The fountain itself echoes a much earlier fountain that stands in Rome’s Ghetto – the Fountain of the Turtles – replacing one aquatic animal with another.
Below the upper basin (which itself is based on the shape of an imperial Roman bath), on which are perched the eponymous amphibians, are elaborate shells in the same style as those found on the Fountain of the Turtles, but rather than stylised dolphins spitting water, the flow is achieved here by cartoonish frogs and chubby nymphs.
The mystery of the horsefly
The Fountain of the Frogs carries a motif, four times around its base, which contains a conundrum on a half-shell: elsewhere in Rome, front of one of Coppedè’s less flamboyant constructions, stands a famous classical fountain.
In front of his elegant but unusually staid office building at Via Veneto 7, a few miles from the quartiere, is a baroque fountain created by Gian Lorenzo Bernini in 1644 for Pope Urban VIII: the Fountain of the Bees (la Fontana delle Api). This simple construction comprises a large scallop shell carved out of marble, with three bees standing below on it spitting water into the basin.

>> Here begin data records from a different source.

Relaxed structures: ScTlTe2

In ScTlTe2, one Te atom in 14 was replaced by As, Br or Sb. All runs used one cell of 28 atoms, in which the atoms and the lattice relaxed.

ScTlTe2 (R-3m), relaxed in r2SCAN:
{"group": "R-3m", "cell": {"a": 4.259, "c": 24.331}, "sites": [["Sc", "3b", 0, 0, 0.5], ["Te", "6c", 0, 0, 0.2341], ["Tl", "3a", 0, 0, 0]]}

ScTlTe2 (R-3m), relaxed in PBEsol:
{"group": "R-3m", "cell": {"a": 4.176, "c": 23.885}, "sites": [["Sc", "3b", 0, 0, 0.5], ["Te", "6c", 0, 0, 0.2356], ["Tl", "3a", 0, 0, 0]]}

ScTlTe2 (R-3m), relaxed in HSE06:
{"group": "R-3m", "cell": {"a": 4.254, "c": 24.365}, "sites": [["Sc", "3b", 0, 0, 0.5], ["Te", "6c", 0, 0, 0.2337], ["Tl", "3a", 0, 0, 0]]}

As substituting for Te in ScTlTe2 (R-3m), 1 in 14, relaxed in r2SCAN:
{"group": "R3", "cell": {"a": 11.25, "c": 23.826}, "sites": [["As", "3a", 0, 0, 0.2302], ["Sc", "3a", 0, 0, 0.4994], ["Sc", "9b", 0.0432, 0.8194, 0.1701], ["Sc", "9b", 0.1426, 0.4261, 0.5004], ["Te", "3a", 0, 0, 0.7661], ["Te", "9b", 0.0437, 0.8052, 0.4336], ["Te", "9b", 0.0492, 0.8107, 0.9024], ["Te", "9b", 0.1397, 0.4278, 0.7652], ["Te", "9b", 0.1435, 0.4289, 0.2356], ["Tl", "3a", 0, 0, 0.0017], ["Tl", "9b", 0.0496, 0.8093, 0.6682], ["Tl", "9b", 0.1576, 0.4499, 0.992]]}

As substituting for Te in ScTlTe2 (R-3m), 1 in 14, relaxed in PBEsol:
{"group": "R3", "cell": {"a": 11.037, "c": 23.395}, "sites": [["As", "3a", 0, 0, 0.2322], ["Sc", "3a", 0, 0, 0.4991], ["Sc", "9b", 0.0428, 0.8192, 0.1702], ["Sc", "9b", 0.1427, 0.4263, 0.5003], ["Te", "3a", 0, 0, 0.7644], ["Te", "9b", 0.0429, 0.8041, 0.432], ["Te", "9b", 0.0489, 0.8108, 0.9037], ["Te", "9b", 0.139, 0.4278, 0.7636], ["Te", "9b", 0.144, 0.4292, 0.2367], ["Tl", "3a", 0, 0, 0.0018], ["Tl", "9b", 0.0496, 0.8096, 0.6678], ["Tl", "9b", 0.1565, 0.4491, 0.9932]]}

As substituting for Te in ScTlTe2 (R-3m), 1 in 14, relaxed in HSE06:
{"group": "R3", "cell": {"a": 11.228, "c": 23.867}, "sites": [["As", "3a", 0, 0, 0.2303], ["Sc", "3a", 0, 0, 0.4993], ["Sc", "9b", 0.0434, 0.8188, 0.1701], ["Sc", "9b", 0.1426, 0.4261, 0.5003], ["Te", "3a", 0, 0, 0.7665], ["Te", "9b", 0.0434, 0.8049, 0.4339], ["Te", "9b", 0.0492, 0.811, 0.902], ["Te", "9b", 0.1401, 0.4281, 0.7658], ["Te", "9b", 0.1436, 0.429, 0.2352], ["Tl", "3a", 0, 0, 0.0018], ["Tl", "9b", 0.0501, 0.8094, 0.6684], ["Tl", "9b", 0.1573, 0.4496, 0.9917]]}

Br substituting for Te in ScTlTe2 (R-3m), 1 in 14, relaxed in r2SCAN:
{"group": "R3", "cell": {"a": 11.194, "c": 24.501}, "sites": [["Br", "3a", 0, 0, 0.7768], ["Sc", "3a", 0, 0, 0.4975], ["Sc", "9b", 0.0465, 0.237, 0.1654], ["Sc", "9b", 0.1381, 0.715, 0.5027], ["Te", "3a", 0, 0, 0.233], ["Te", "9b", 0.0455, 0.2386, 0.9021], ["Te", "9b", 0.0518, 0.2433, 0.4316], ["Te", "9b", 0.1406, 0.7167, 0.765], ["Te", "9b", 0.1445, 0.7157, 0.2335], ["Tl", "3a", 0, 0, 0.0015], ["Tl", "9b", 0.0492, 0.2384, 0.6636], ["Tl", "9b", 0.145, 0.7143, 0.9999]]}

Br substituting for Te in ScTlTe2 (R-3m), 1 in 14, relaxed in PBEsol:
{"group": "R3", "cell": {"a": 10.962, "c": 24.096}, "sites": [["Br", "3a", 0, 0, 0.7763], ["Sc", "3a", 0, 0, 0.4973], ["Sc", "9b", 0.0463, 0.2369, 0.1653], ["Sc", "9b", 0.1389, 0.7146, 0.5026], ["Te", "3a", 0, 0, 0.2345], ["Te", "9b", 0.0455, 0.2391, 0.9038], ["Te", "9b", 0.052, 0.2438, 0.43], ["Te", "9b", 0.1405, 0.7167, 0.7634], ["Te", "9b", 0.1446, 0.7159, 0.2346], ["Tl", "3a", 0, 0, 0.0014], ["Tl", "9b", 0.0489, 0.2363, 0.6641], ["Tl", "9b", 0.1449, 0.7141, 0.9997]]}

Sb substituting for Te in ScTlTe2 (R-3m), 1 in 14, relaxed in r2SCAN:
{"group": "R3", "cell": {"a": 11.298, "c": 23.943}, "sites": [["Sb", "3a", 0, 0, 0.2362], ["Sc", "3a", 0, 0, 0.4995], ["Sc", "9b", 0.0467, 0.8105, 0.1683], ["Sc", "9b", 0.1426, 0.4275, 0.4999], ["Te", "3a", 0, 0, 0.7654], ["Te", "9b", 0.0471, 0.8108, 0.9015], ["Te", "9b", 0.0475, 0.8095, 0.4323], ["Te", "9b", 0.1426, 0.4293, 0.7664], ["Te", "9b", 0.1432, 0.4304, 0.2349], ["Tl", "3a", 0, 0, 0.0016], ["Tl", "9b", 0.0498, 0.8093, 0.6676], ["Tl", "9b", 0.1503, 0.4387, 0.9949]]}

Sb substituting for Te in ScTlTe2 (R-3m), 1 in 14, relaxed in PBEsol:
{"group": "R3", "cell": {"a": 11.077, "c": 23.518}, "sites": [["Sb", "3a", 0, 0, 0.7622], ["Sc", "3a", 0, 0, 0.5005], ["Sc", "9b", 0.0487, 0.2391, 0.1668], ["Sc", "9b", 0.1443, 0.7131, 0.4985], ["Te", "3a", 0, 0, 0.2361], ["Te", "9b", 0.0462, 0.2364, 0.4305], ["Te", "9b", 0.0464, 0.2377, 0.902], ["Te", "9b", 0.1423, 0.7136, 0.2359], ["Te", "9b", 0.1442, 0.7139, 0.7638], ["Tl", "3a", 0, 0, 0.9986], ["Tl", "9b", 0.045, 0.2293, 0.6706], ["Tl", "9b", 0.1426, 0.716, 0.9994]]}

Sb substituting for Te in ScTlTe2 (R-3m), 1 in 14, relaxed in HSE06:
{"group": "R3", "cell": {"a": 11.274, "c": 23.997}, "sites": [["Sb", "3a", 0, 0, 0.7645], ["Sc", "3a", 0, 0, 0.5004], ["Sc", "9b", 0.0482, 0.2391, 0.1667], ["Sc", "9b", 0.1429, 0.7136, 0.4985], ["Te", "3a", 0, 0, 0.234], ["Te", "9b", 0.0461, 0.2362, 0.4321], ["Te", "9b", 0.0464, 0.237, 0.8997], ["Te", "9b", 0.143, 0.7143, 0.234], ["Te", "9b", 0.1442, 0.7138, 0.7656], ["Tl", "3a", 0, 0, 0.9983], ["Tl", "9b", 0.0447, 0.2273, 0.6722], ["Tl", "9b", 0.143, 0.7171, 0.9989]]}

These bees are the symbol of the Barberini family, and appear all over Rome on works they commissioned, particularly those by Pope Urban VIII, who was originally called Maffeo Barberini.
In Coppedè’s Fountain of the Frogs, there appears to be an embedded homage to this famous sculpture: a scallop shell in a similar configuration, with an insect below it – but the insect depicted is clearly not a bee but a horsefly (tafano).
Before gaining a Pope, the family did indeed have a horsefly as its symbol, but it was “upgraded” to a more dignified insect when the swarm of Barberini arrived in Rome and began packing the Vatican with family members “to suck the honey of the Church”, as one contemporary wryly remarked.
Since no documentation appears to exist about this particular part of the fountain, it’s unclear what Coppedè intended by this: was the lowly and unpleasant horsefly a subtle insult to the Barberini family, harking back to its less grand roots – or was the humble fly instead an homage of authenticity to fellow Florentines?
As with many of Coppedè’s creations, the multiple layers of symbols and references within raise many questions, but give few answers – which is part of the mysterious charm of this unique architect.
How to get to the Quartiere Coppedè
Touring the quartiere will take a maximum of half an hour, so as a visit it is probably best combined with a visit to nearby Villa Torlonia. If doing this, the nearest metro is Bologna. Alternatively it’s about 10-15 minutes’ walk from the Galleria Borghese.
If you want to travel directly there, take Tram 3 from Trastevere or Tram 19 from Prati, alighting at the Piazza Buenos Aires stop, from where it’s less than 5 minutes by foot.
If you’re taking a taxi, any taxi driver will know where the Quartiere Coppede is.